Johannesburg, 28 May 2019
Veronica Schmitt, academic and Lead Forensic Analyst at DFIR Labs.
Veronica Schmitt, academic and Lead Forensic Analyst at DFIR Labs.

Government may not be taking the risk of cyber attack on critical infrastructure seriously enough.

So says Veronica Schmitt, academic and Lead Forensic Analyst at DFIR Labs. Speaking at the ITWeb Security Summit 2019 in Sandton today, she said governments tended to react after the fact instead of taking strong proactive measures to protect critical national infrastructure from cyber attacks.

However, she also noted that the critical national infrastructure which often runs older, simple systems not designed to withstand sophisticated attacks, is challenging to take offline to upgrade.

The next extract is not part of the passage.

[-6.11, -10.777, 10.284], [-6.064, -0.139, 10.986], [-2.988, -9.103, 10.989], [-4.906, -1.928, 11.675], [-1.828, -7.319, 11.683], [-1.649, -3.736, 11.705], [-4.724, -5.505, 11.705], [-7.992, -10.778, 11.82], [-1.895, -0.156, 11.916], [-4.971, -9.076, 11.932], [-5.884, -10.802, 15.495], [-2.808, -9.05, 15.511], [-5.883, -7.298, 15.529], [-2.802, -2.029, 15.431], [-5.885, -0.267, 15.46], [-2.804, -5.557, 15.476], [-5.881, -3.804, 15.462], [-1.776, -0.275, 16.728], [-7.943, -10.821, 16.744], [-4.852, -9.054, 16.816], [-1.77, -3.792, 16.73], [-4.857, -2.024, 16.717], [-7.936, -7.302, 16.778], [-4.858, -5.546, 16.814], [-6.921, -9.09, 18.023], [-3.795, -7.295, 18.035], [-6.939, -5.54, 18.042], [-3.821, -0.279, 17.958], [-3.83, -10.838, 17.98], [-3.808, -3.759, 17.963], [-0.756, -2.022, 17.959]]}}], "notes_on_the_results": {"notes": ["the search could add or remove atoms at the chemical potentials given, as if from a reservoir, and the interface energy includes what that gained; had the two crystals been their only source, with pure elements left over, the same cells would give 1.72 J/m², or less if those elements reacted in turn"]}, "run_times": ["structure search with the learned potential PET-MAD, 4 runs (134 to 217 atoms): 654 to 1,204 s each on 16 vCPUs (AMD EPYC).", "r²SCAN relaxation in our DFT code, 3 runs (149 to 217 atoms): 301 to 334 s each on 16 vCPUs (AMD EPYC, Intel Xeon).", "r²SCAN single point in our DFT code (203 atoms): 524 s on 16 vCPUs (AMD EPYC).", "r²SCAN single point in our DFT code, 2 runs (149 to 217 atoms): 104 to 134 s each on 16 vCPUs (AMD EPYC)."]}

Schmitt’s talk, ‘Total wipe out: What could happen if cyber criminals successfully attacked a country’s critical infrastructure systems’, assessed the cyber war risks facing countries. “The key to cyber war isn’t to cripple key infrastructures one by one – it’s to take them all down strategically and simultaneously,” she said.

What would I take down first?

Schmitt outlined the approach she would take if she were a nation state or activist seeking to cripple a country.

First, she said she would take down healthcare systems, water infrastructure and facilities such as food reserve storage. Then, as people tried to flee, she would lock down transport and logistics infrastructure to prevent them from leaving and prevent aid from being sent in. “I’d leave the telecommunications and electrical infrastructure on, to keep my attack alive,” she said.

The key to cyber war isn't to cripple key infrastructures one by one – it's to take them all down strategically and simultaneously.

Schmitt said that because critical infrastructure was no longer ‘air gapped’, it was vulnerable.She noted that the air gaps that used to exist between IT and operational technologies had closed, with even a memory stick or single connection presenting a risk.

“In some cases, the attackers gained access via the single connection that had to be left open to allow third party vendors to install updates. Crucially, the attackers watched and waited for some time before actually launching their attack,” she said.

She cited high profile attacks on infrastructure, such as the 2003 US Northeast blackout and 2011 Stuxnet attack on Iranian nuclear infrastructure, pointing out “These types of attacks have happened, just not simultaneously against the same country.”

Schmitt said it was possible that a country coming under a systematic and strategic cyber attack could experience total blackout and be crippled within a month.